We’ll start with a few small values of n: trivially when n=0, the number of cards retained, x, will also be 0. For n=1, x will also be 1. For n=2, the two cards will either be in descending or ascending order, so x could be either 1 or 2, with equal probability, so X (big x, the average value of x) will be 1.5.
Since no cards will be retained after the maximum card has been seen, it is useful to consider where in the deck the maximum card might be and what the consequences are:
Consider the case with three cards. If the 3 card comes up first, which it will do in 1/3 of cases, x will be 1. If the 3 card comes up second, x will be 2. If the 3 card comes up last, x may be 2 or 3, depending on the order of the 1 and 2 cards.
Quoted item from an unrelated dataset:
Simulation summary

- Y-substituted wurtzite Al₀.₇₅Sc₀.₂₅N (16.7% cation-site substitution), (0001) thin film under 0% biaxial strain, one quasirandom Al₂₈Sc₁₂Y₈N₄₈ supercell: r2SCAN+rVV10 (remark: not checked against measurements) ε11^S (static, ⊥ c) 10.32, ε33^S (static) 14.36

In other words, when the maximum 3 card is first, there are 0 cards before it so the average number of cards retained before reaching the maximum card is 0, so the count will be 1 more than that, 1.
If the maximum card is second, there is 1 card before it so the average number of cards retained before reaching the maximum card is 1, so the count will be 1 more than that, 2.
If the maximum card is third, there are 2 cards before it so the average number of cards retained before reaching the maximum card is 1.5, so the count will be 1 more than that, 2.5.
Those three cases are equally likely, so we can express X3 in terms of previous X values:
X3 = ((X0) + 1 + (X1) +1 + (X2) +1)/3
We can generalise this so that any Xn can be expressed as an equation involving previous X values by extending the idea of considering where the maximum card is and how many cards are retained prior to reaching it:
Xn = ((X0) + (X1) + … + (Xn-1) + n)/n
Now a very interesting thing happens if you compare the equation for Xn with that of Xn-1
Xn-1 = ((X0) + (X1) + … + (Xn-2) + n-1)/(n-1)
In the first equation you multiply both sides by n, and in the second equation by (n-1) to get the following two equations:
n(Xn) = (X0) + (X1) + … + (Xn-1) + n
(n-1)(Xn-1) = (X0) + (X1) + … + (Xn-2) + n-1
Now if you take the difference between those two equations almost all the terms cancel out:
n(Xn) - (n-1)(Xn-1) = (Xn-1) + 1
Which then simplifies to:
(Xn) – (Xn-1) = 1/n
This is great as it means that since X0 = 0, the sequence of Xn is merely the partial sum of the harmonic series:
1 + 1/2 + 1/3 + 1/4 +1/5 …
… a series about which we know a great deal.
We know for instance that the sequence does not converge but tends to infinity. This rings true when we consider the numbered cards, as we would expect Xn to keep creeping up as the number of cards increased and it would seem very odd for it to converge to an upper bound.
What is surprising I feel, when considering it in terms of the cards, is just how slowly Xn does increase.
It seems quite reasonable that Xn first exceeds 3 when n is 11, that is when there are 11 numbered cards, the average number of cards retained is around 3.
However, when we calculate when the expected number of retained cards first exceeds 10, the number of cards would be 12367 (!).